Henry Ford had built on the basic principles of early pioneers such as Elihu Root, who masterminded an assembly system for Samuel Colt, which divided the manufacturing process in order to simplify it.

He continued experimenting until every practice was refined, and his mass production vision became a reality.

Another initiative was to use interchangeable parts that could be put together easily by unskilled workers. The experiments continued with gravity slides and conveyors. Naturally, even the placement of men and tools was meticulously researched to ensure the production line ran as efficiently as possible

Each department, in the manufacturing process was broken down into its constituent parts. These sub-assembly lines were set up in each area until, as Henry was heard to remark, "everything in the plant moved." As a result, production speeds increased – sometimes they were up to four times faster.

The final assembly line - how we do it today!

The ultimate step was the creation of the moving final assembly line. Starting with a bare chassis, it moved along the line and through each workstation until a complete car was driven off under its own power. An essential part of this process was that all feeder lines along the route were synchronised to supply the right parts, at the right time.

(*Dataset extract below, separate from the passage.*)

{"member": "Zr", "r²SCAN+rVV10": 0.27, "CCSD(T) on a cluster": 0.24, "HSE06-D3(BJ)": 0.31, "rev-vdW-DF2": 0.23, "RPBE": 0.25, "ωB97M-V": 0.22}], "agreement": {"margin": 0.03, "all methods but RPBE and CCSD(T) on a cluster": {"on_each_member's_sign": {"agree": 3, "disagree": 0}, "on_each_pair's_order": {"agree": 2, "disagree": 0, "too_close_to_tell": 1}}, "all methods": {"on_each_member's_sign": {"agree": 3, "disagree": 0}, "on_each_pair's_order": {"agree": 2, "disagree": 0, "too_close_to_tell": 1}}, "HSE06-D3(BJ) against r²SCAN+rVV10": {"on_each_member's_sign": {"agree": 3, "disagree": 0}, "on_each_pair's_order": {"agree": 2, "disagree": 0, "too_close_to_tell": 1}, "mean_difference": 0.07, "mean_absolute_difference_as_percent_of_the_mean_size": 21.2, "mean_absolute_difference_in_changes_between_members_as_percent_of_their_mean_size": 7.9}, "rev-vdW-DF2 against r²SCAN+rVV10": {"on_each_member's_sign": {"agree": 3, "disagree": 0}, "on_each_pair's_order": {"agree": 2, "disagree": 0, "too_close_to_tell": 1}, "mean_difference": 0.00333, "mean_absolute_difference_as_percent_of_the_mean_size": 13.1, "mean_absolute_difference_in_changes_between_members_as_percent_of_their_mean_size": 14.5}, "ωB97M-V against r²SCAN+rVV10": {"on_each_member's_sign": {"agree": 3, "disagree": 0}, "on_each_pair's_order": {"agree": 2, "disagree": 0, "too_close_to_tell": 1}, "mean_difference": -0.00333, "mean_absolute_difference_as_percent_of_the_mean_size": 9.1, "mean_absolute_difference_in_changes_between_members_as_percent_of_their_mean_size": 10.5}, "RPBE against r²SCAN+rVV10": {"on_each_member's_sign": {"agree": 3, "disagree": 0}, "on_each_pair's_order": {"agree": 2, "disagree": 0, "too_close_to_tell": 1}, "mean_difference": 0.0467, "mean_absolute_difference_as_percent_of_the_mean_size": 18.2, "mean_absolute_difference_in_changes_between_members_as_percent_of_their_mean_size": 23.7}}}]}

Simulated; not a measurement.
{"formula": "CoSn(PO4)2", "space_group": "P2_1/m", "property": "altermagnetism and spin splitting", "method": {"name": "r²SCAN+U (U = 2.3 eV on Co)", "program": "dft", "known_error": "Its classing of a given order agreed with a second analysis for all 137 antiferromagnets in our tests, so it is as sure as the calculated order and structure."}, "notes": ["The values leave out spin–orbit coupling.", "The remaining notes are on the crystal's structure and ground state.", "In our tests on oxides, the gap in r²SCAN with a U missed measured ones by 0.5 eV on average, and was about as often too wide as too narrow.", "r²SCAN+U can choose the wrong magnetic order, or give one to a crystal that really has none."], "structure": {"cell": {"a": 4.89, "b": 5.892, "c": 9.903, "beta": 90.52}, "sites": [["Co", "2e", 0.0776, 0.25, 0.2202], ["Sn", "2e", 0.4354, 0.25, 0.7217], ["P", "2e", 0.6127, 0.25, 0.4095], ["P", "2e", 0.872, 0.25, 0.9094], ["O", "2e", 0.1776, 0.25, 0.8771], ["O", "2e", 0.3097, 0.25, 0.3879], ["O", "2e", 0.6851, 0.25, 0.561], ["O", "2e", 0.8334, 0.25, 0.0587], ["O", "4f", 0.28, 0.5494, 0.1655], ["O", "4f", 0.241, 0.5436, 0.6595]], "relaxed_in": "r²SCAN+U (U = 2.3 eV on Co)", "starting_structure": "a calculated one from the Materials Project"}, "values": {"is_altermagnet": false, "largest_spin_moment_within_a_sphere_μB": 2.6}, "ground_state": {"method": "r²SCAN+U", "program": "dft", "energy_above_hull_meV_per_atom": 34, "magnetic_order": "antiferromagnetic"}, "notes_on_the_results": {"notes": ["In the calculated order, spins are parallel out to 4.89 Å, and opposed in half of the Co–Co pairs at 5.31 Å and in all at 5.89 Å. The real crystal's pattern can be another.", "It isn't an altermagnet, since a translation takes one spin's atoms to the other's, which makes the two spins' bands the same at every k-point. None of the orders that were searched is one."]}}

This combination of accuracy, continuity and speed introduced mass production to the world. At Highland Park, Model T production reached record levels, with a complete car leaving the line every 10 seconds of every working day. Ford was able to cut prices, double the minimum daily wage to $5, produce a superior product and still make a profit.

At this time, two million Model Ts were being produced by Ford each year and sold at just $260 – a very affordable price for its time.